= Activity =
In the blog posts dated October 2011, what must a person be to the people in order to be a leader, according to the post titled "The CURB"?

= Passage provided =
+ + + + + + +

Thursday, October 27, 2011

CEO

we observed each others companies, studied the benefit of mutual investments...

Before our companies merged u were pleased at how my stock grew tremendous...

Said I took care of ya companies assets in ways you have never witnessed...


When the merger finished I told her I named her the CEO, simply put, "I gave her the business!"

Tuesday, October 25, 2011

Beautifully UGLY

Because of the way Media reinforces the negative values this world has in such a positive light.

Taking what would normally be seen as negative behavior and making it socially accepted.

People are confused!!!

They have lost the value in VALUES!

They say "common sense isn't common." 

People have gotten so caught up in portraying an image…

An image that emulates the ideals media portrays as positive...

That we as a society has reached a point where image has replaced personality

People allow their physical appearance or beauty to become their personality.

The closer their personal image is to the characteristics media has force fed our society.

The more "Beautiful" a person feels they are.

I am not above anyone or too arrogant to claim to be completely oblivious to the influences of media

But i do have a firm grasp on the SIGNIFICANT differences between APPEARANCE and PERSONALITY.

Most people have a firm grip on trending fashion sense, but absolutely no SENCE about themselves.

So they are shallow and without any true depth. 

Beauty does not make you a good person, it doesn't and shouldn't make you likable. 

If you were physically hideous would people still like you? 

would they desire to be in your presence?

If not, take some time to look at the hideous reflection your personality gives off. 

You personality may be so ugly you would crack a mirror if you looked into it.

Give your personality a positive make over, become INWARDLY BEAUTIFUL!

And stop finding contentment in being..

Beautifully Ugly

Sunday, October 23, 2011

The CURB

I have so much going on in my life…
So much bearing down on these shoulders of mine…
It's funny…
I was talking to my grandmother the other day, having a conversation about just this...
I don't stress…
I don't know how to hold onto the burdens of this world for long...
Dont't let these trouble get me down at all…
I guess…
I was built like this for a reason…
Because looking back on this life of mine, if i actually took the time to stress about this life I have lead…
I wouldn't be here!!
I would have ended this existence long ago.
But God has built me perfectly to be able to withstand SO MUCH!
and I am not just talking about my own issues.
i often times act as a counselor/confidant/open ear for those around me.
and due to my personality i take their issues on as my own.
helping them find resolutions and answers.
helping them to find some significant type of resolve in their lives.
But that is the calling that God has placed on me.
For me to be here for more then my own selfish desires.
He calls me to constantly be a leader.
The thing about being a leader that a lot of people fail to acknowledge.
is to be a LEADER
you have to be a SLAVE to the people.
So I stand here.
Prepared
ready
for this world to throw it's very worse at me.

+ + + + + + +

= Supplied entries =
First-principles data

[HISS] Pt6In2N (Fm-3m): calculated band gap = 0.0 eV
[GGA-PBEsol] TmLa2O4I (P4/mmm): magnetic moment = 0.2 μB/atom
[PET-OMat-S (machine-learned potential)] RbNaMg2As2 (P4mm): volume = 28 Å³/atom
[r²SCAN] LaMg2Cu2 (I4/mmm): formation energy = -0.1 eV/atom
[r²SCAN] α-quartz SiO2 (P3221), +1% biaxial strain in the (0001) plane: strain normal to the (0001) plane = -0.211 %
[WC] B4NAs3 (Amm2): volume = 12 Å³/atom
[SevenNet-0+D3(BJ) (machine-learned potential)] α-Zn2V2O7, -0.5% uniaxial strain parallel to [001]: volume = 13 Å³/atom [expt.: unstrained Zn2V2O7 (C2/m): volume = 12.71 Å³/atom (diffraction)]
[r2SCAN+D3(BJ)-ATM] Li2HgSiS3Se (Cm): calculated band gap = 2.0 eV
[r²SCAN] CoZnSb (F-43m): density of states within about 0.2 eV of the Fermi level = 0.694 states/eV per atom, mean Fermi velocity = 5.722 10⁵ m/s, Drude plasma energy (mean over directions) = 6.166 eV, resistivity times mean free path, ρλ (mean over directions) = 7.870 10⁻¹⁶ Ω m²
[optPBE-vdW] InSn (P4/mmm), -1% uniaxial strain parallel to [100] (remark: doubtful: the k-mesh, or the interpolation on it, may be too coarse; without LO-TO splitting): highest zone-center phonon = 83 cm-1
[HSE06] SrPdH4 (Immm), +1.5% shear, axes [001] and [100]: calculated band gap = 2.3 eV
[HSE06] SrPdO3 (C2/m), +2% biaxial strain in the (010) plane, other dimensions held: calculated band gap = 3.0 eV
[r2SCAN+D3(BJ)-ATM] In3Ga2AlSb6 (Pmm2): calculated smallest direct gap = 0.421 eV
[HSE06] Rb2MgThSe4 (P2/m): calculated band gap = 2.7 eV
[PET-OMat-S (machine-learned potential)] Ti2RhNi (P4/mmm), at the lattice parameters of Sc2RhNi: lowest optical phonon at the zone centre (negative if imaginary) = 36.92 cm⁻¹
[r²SCAN] GaAl3PSb3 (Pm): density = 4.224 g/cm³, mean distance to the nearest neighbour = 2.528 Å, lattice constant a = 5.979 Å, lattice constant b = 4.234 Å, lattice constant c = 8.491 Å, β of the conventional cell = 90.07 °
DFT results

Q: What does PET-OMat-S (machine-learned potential) give for CaNi5AlGa [Cmcm]?
A: The volume is 13.3 Å³ per atom.

Q: What does DFT (r2SCAN) give for CuVAl [I4mm]?
A: The volume is 13.1 Å³ per atom.

Q: What does MACE-MPA-0 (machine-learned potential) give for Sr2BaBN3 [P4/mmm]?
A: The formation energy is -0.90 eV per atom.

Task: estimate the rVV10 result for CIN [R3m] (at 1 GPa).
Answer: electron effective mass 0.89 electron masses

Q: What does PBEsol+DMFT give for FeIr2Co [Pmmn] (-1% isotropic strain within the (001) plane)?
A: The largest lasting moment of a d shell in the paramagnet is 1.133 μB, the largest instantaneous moment of a d shell is 2.085 μB and the mass enhancement of the quasiparticles is 1.875.

Task: estimate the DFT (r2SCAN) result for Pd5Ag2Cu2Sn3 [Imm2] (-2.4% [001] uniaxial strain).
Answer: volume 16.2 Å³ per atom

Task: estimate the DFT (LDA) result for InSbF6 [C2/m] (+1.5% [100] uniaxial strain).
Answer: hole mass (harmonic mean over directions) 1.018 m_e

Q: What does WC give for B2 HfRu [Pm-3m]?
A: The calculated band gap is 0.00 eV.

Q: What does hybrid DFT (HSE06) give for SrB2PbO6 [R-3]?
A: The formation energy is -2.25 eV per atom.

Q: What does GW (G0W0@HSE06) give for Y2ScGaO6 [R-3]?
A: The onset of strong absorption (10 per μm) is 7.276 eV, the reflectance at 589 nm is 10.47 %, the refractive index at 589 nm is 1.957, the extinction coefficient at 589 nm is 0.000, the refractive index at 193 nm is 2.376 and the extinction coefficient at 193 nm is 0.000.

Task: estimate the DFT (r2SCAN) result for LaMoN3 [P21/m] (+1% isotropic strain within the (001) plane).
Answer: volume 17.0 Å³ per atom

Q: What does optB88-vdW give for Zr3Ta3Si4 [Amm2] (remark: doubtful: it includes the strain energy of another functional's geometry)?
A: The formation energy is -0.71 eV per atom.

Q: What does r2SCAN+D4 give for CO2 [Pnma] (at 3 GPa)?
A: The calculated smallest direct gap is 7.514 eV.

Q: What does DFT (r2SCAN) give for Sr4CaZn [P4/mmm] (-2.4% isotropic strain within the (001) plane)?
A: The strain normal to the (001) plane is 1.864 %.

Task: estimate the DFT (r2SCAN) result for InCr4NiSe8 [F-43m] (+1.5% [001] uniaxial strain).
Answer: spin polarisation near the Fermi level -60.96 %, largest spin moment on one atom 3.075 μB and uniaxial stress, positive in tension 0.494 GPa

Q: What does DFT (r2SCAN) give for Yb4Sb2O [I4/mmm]?
A: The onset of strong absorption (10 per μm) is 1.956 eV, the reflectance at 589 nm is 31.57 %, the refractive index at 589 nm is 3.432, the extinction coefficient at 589 nm is 0.648, the refractive index at 193 nm is 1.437 and the extinction coefficient at 193 nm is 1.841.

Q: What does PET-OMat-S (machine-learned potential) give for La2Ru2SnSi [P4mm]?
A: The volume is 23.6 Å³ per atom.

Task: estimate the r2SCAN+D3(BJ) result for C14H10Sb4 [P-1].
Answer: formation energy 0.16 eV per atom

Task: estimate the LAK result for Hf3Ir2PdGaAl2 [Amm2].
Answer: reflectance at 589 nm 53.69 %, refractive index at 589 nm 3.664, extinction coefficient at 589 nm 3.145, refractive index at 193 nm 1.713 and extinction coefficient at 193 nm 2.458

Q: What does DFT-PBEsol give for V5S8 (pentavanadium octasulfide) [C2/m] (+0.5% isotropic strain within the (100) plane)?
A: The volume is 15.7 Å³ per atom.

Task: estimate the hybrid DFT (HSE06) result for In7GaP5Sb3 [R3m].
Answer: calculated band gap 0.00 eV

Q: What does TM give for LaMn2Si2C [P4/mmm] (antiferromagnetic order between adjacent (001) planes) (remark: doubtful: it includes the strain energy of another functional's geometry)?
A: The energy relative to the ferromagnetic start is -0.17 meV per Mn atom.

Task: estimate the TPSSh result for C10H10O4S2 [P-1].
Answer: calculated band gap 3.73 eV

Q: What does hybrid DFT (HSE06) give for Ba3MnBi2O9 [P-3m1]?
A: The formation energy is -1.89 eV per atom.

Q: What does hybrid DFT (HSE06) give for Mn3ZnC2 [P63/mmc] (spins ferromagnetic)?
A: The density of states within about 0.4 eV of the Fermi level is 0.277 states/eV per atom, the spin polarisation near the Fermi level is 7.82 % and the largest spin moment on one atom is 3.118 μB.

Q: What does DFT-PBEsol give for Fe2PtNi5 [Cmmm] (+1.5% isotropic strain within the (001) plane)?
A: The magnetic moment is 1.18 μB per atom.

Q: What does AM05 give for K3Nb2S11 [C2/c] (remark: doubtful: the differences between the cells may be largely numerical noise or rounding)?
A: The electron effective mass is 3.23 electron masses.

Task: estimate the DFT (r2SCAN) result for Mn2Ga3 [P4/m] (treated as non-magnetic).
Answer: volume 12.9 Å³ per atom

Task: estimate the MACE-MPA-0+D3(BJ) (machine-learned potential) result for orthorhombic SiSe2 [Ibam] (-3% biaxial strain in the (001) plane).
Answer: lowest optical phonon at the zone centre (negative if imaginary) 51.69 cm⁻¹

Task: estimate the DFT-PBEsol result for Cu4Al [P213] (+1% isotropic strain within the (110) plane).
Answer: calculated band gap 0.00 eV

Task: estimate the DFT-PBEsol result for CdHfN2 [P3m1] (remark: doubtful).
Answer: static dielectric constant 35.6

Task: estimate the DFT-PBEsol result for Cd5BeS5Te [P3m1].
Answer: volume 24.5 Å³ per atom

+ + + + + + +

= Solution to this task =
A slave to the people.